• **Exercise passage**
>>>
The Building Advisor | May 26th, 2010
My experience suggests that there are multiple routes to implementing sustainability initiatives in organizations. Christophe and Daniel point to one of the “classic” routes that work for organizations that are more hierarchical in structure. In other types of organizational cultures, this approach may not make a lot of headway. Indeed, in some organizations, metrics, targets and goals are seen as stifling and sustainability changes get accomplished primarily through decentralized personal initiatives. Much work remains to be done to identify the cultural variables and requisite approaches that affect how sustainability becomes rooted in a wide variety of organizations.
Mike Brown | May 26th, 2010
Sustainability is a most important for objective for all businesses, governments and communities; however, it must be a fully integrated approach, all legs must be equally incorportated; the responsible management of energy, soil, water and all natural resources, environmental, economics and agricultural and food and a fair quality of living for families and communities. And the acievement of these goals and core values must be incentive based and increnmental. And demonstrable individual responsibility is essntial.
Thomas Harding | May 28th, 2010
Related to the “multiple routes” comment above. I have also found that there are different levels of implementation and these multiple routes should al be employed. In order to make the change that becomes the core of your business, there have to be policy-level changes that are clearly back-stopped by upper management, then there also have to be many and continuous grass-roots level opportunities for education, implementation, reward, bragging rights (for action at home for example) etc. It is only when many levels are pursued simultaneously that an organization will begin a true mind-shift.
<<<
From the sustainability comments above, list the name each comment is posted under, along with its date.

• **Entries provided**
>>>
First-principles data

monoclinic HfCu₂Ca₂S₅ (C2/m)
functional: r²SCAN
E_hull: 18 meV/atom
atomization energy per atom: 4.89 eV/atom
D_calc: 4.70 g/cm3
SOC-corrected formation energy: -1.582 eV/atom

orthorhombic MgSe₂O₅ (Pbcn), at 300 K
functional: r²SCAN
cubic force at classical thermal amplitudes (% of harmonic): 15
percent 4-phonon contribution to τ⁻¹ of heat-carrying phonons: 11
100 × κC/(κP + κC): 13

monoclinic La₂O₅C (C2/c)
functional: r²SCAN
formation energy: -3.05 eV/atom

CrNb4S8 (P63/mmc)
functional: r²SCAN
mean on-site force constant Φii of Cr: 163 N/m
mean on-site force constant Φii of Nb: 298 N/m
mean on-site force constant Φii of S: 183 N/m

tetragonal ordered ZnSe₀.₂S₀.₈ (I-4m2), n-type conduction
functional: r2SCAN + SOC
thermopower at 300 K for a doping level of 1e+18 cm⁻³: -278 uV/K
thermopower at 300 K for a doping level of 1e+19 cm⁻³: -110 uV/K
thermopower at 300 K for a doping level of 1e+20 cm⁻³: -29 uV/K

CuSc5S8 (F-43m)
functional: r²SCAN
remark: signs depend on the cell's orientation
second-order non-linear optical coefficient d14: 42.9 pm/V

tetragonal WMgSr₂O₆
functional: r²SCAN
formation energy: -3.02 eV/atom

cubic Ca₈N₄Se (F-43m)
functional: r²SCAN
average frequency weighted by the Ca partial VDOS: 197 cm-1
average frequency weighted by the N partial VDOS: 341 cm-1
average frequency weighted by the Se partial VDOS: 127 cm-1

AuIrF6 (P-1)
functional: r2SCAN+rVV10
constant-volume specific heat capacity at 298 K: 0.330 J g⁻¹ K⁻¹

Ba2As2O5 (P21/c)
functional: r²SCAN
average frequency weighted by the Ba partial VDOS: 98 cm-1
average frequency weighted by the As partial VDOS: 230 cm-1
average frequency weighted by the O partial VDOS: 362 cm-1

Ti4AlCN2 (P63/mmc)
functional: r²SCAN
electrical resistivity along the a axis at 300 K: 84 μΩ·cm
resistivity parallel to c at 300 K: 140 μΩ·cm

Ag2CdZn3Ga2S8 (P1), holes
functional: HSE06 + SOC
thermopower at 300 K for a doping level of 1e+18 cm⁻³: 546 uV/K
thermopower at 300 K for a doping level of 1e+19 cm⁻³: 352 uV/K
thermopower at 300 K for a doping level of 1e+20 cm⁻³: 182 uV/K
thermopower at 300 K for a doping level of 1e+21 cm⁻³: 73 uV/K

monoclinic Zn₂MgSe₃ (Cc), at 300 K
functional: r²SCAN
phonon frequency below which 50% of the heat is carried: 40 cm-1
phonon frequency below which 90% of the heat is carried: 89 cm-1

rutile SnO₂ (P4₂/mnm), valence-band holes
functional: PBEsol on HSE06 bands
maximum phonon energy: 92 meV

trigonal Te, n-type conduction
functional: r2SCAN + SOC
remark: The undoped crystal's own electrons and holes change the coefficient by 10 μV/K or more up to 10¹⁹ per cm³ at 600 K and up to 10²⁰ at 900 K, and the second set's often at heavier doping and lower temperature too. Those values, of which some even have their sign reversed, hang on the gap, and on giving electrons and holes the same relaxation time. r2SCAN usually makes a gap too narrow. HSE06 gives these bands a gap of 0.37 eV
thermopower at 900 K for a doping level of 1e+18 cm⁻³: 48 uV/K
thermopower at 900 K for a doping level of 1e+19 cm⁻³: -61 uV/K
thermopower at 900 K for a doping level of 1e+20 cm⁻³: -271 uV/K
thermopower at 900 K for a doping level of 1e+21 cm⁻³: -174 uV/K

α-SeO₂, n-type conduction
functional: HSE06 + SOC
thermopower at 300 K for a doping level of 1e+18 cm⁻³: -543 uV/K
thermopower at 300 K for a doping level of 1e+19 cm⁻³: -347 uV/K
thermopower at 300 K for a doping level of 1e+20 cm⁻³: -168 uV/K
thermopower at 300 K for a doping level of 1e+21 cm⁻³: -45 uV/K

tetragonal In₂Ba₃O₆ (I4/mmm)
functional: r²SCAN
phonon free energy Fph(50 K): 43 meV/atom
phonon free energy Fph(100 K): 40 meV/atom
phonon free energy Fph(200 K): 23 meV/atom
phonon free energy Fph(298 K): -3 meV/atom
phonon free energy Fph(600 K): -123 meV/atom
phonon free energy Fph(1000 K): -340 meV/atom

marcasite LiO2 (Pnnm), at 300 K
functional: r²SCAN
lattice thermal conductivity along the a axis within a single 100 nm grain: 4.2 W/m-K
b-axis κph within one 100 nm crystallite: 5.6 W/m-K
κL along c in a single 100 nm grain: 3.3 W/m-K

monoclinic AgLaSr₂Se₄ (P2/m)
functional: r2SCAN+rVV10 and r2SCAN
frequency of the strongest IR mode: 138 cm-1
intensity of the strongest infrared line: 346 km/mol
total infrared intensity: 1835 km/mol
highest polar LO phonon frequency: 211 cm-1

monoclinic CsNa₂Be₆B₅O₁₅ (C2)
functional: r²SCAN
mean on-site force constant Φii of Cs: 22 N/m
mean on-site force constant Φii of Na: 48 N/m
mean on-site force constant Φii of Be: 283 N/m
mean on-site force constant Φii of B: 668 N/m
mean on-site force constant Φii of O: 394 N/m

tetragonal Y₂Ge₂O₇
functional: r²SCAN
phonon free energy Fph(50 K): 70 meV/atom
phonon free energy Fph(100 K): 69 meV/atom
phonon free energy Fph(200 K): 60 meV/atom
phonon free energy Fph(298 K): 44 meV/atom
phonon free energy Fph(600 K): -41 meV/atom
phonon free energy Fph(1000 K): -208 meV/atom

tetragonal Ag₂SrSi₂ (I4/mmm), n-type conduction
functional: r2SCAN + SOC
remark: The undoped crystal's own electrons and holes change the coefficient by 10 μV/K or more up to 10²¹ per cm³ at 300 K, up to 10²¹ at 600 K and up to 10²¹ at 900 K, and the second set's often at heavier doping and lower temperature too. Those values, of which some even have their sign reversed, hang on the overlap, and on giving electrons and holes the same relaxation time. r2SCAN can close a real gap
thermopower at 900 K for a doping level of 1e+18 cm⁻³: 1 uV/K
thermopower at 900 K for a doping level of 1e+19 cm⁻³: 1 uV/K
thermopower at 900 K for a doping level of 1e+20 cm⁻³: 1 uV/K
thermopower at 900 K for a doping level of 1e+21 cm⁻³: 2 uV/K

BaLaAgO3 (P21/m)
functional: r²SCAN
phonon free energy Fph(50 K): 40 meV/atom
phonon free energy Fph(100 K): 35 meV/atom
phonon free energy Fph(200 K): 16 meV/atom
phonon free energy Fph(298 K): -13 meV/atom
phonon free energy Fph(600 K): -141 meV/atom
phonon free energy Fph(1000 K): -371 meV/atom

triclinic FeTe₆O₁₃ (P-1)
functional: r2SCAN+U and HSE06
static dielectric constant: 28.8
<<<
• **Solution below**
- The Building Advisor: May 26th, 2010
- Mike Brown: May 26th, 2010
- Thomas Harding: May 28th, 2010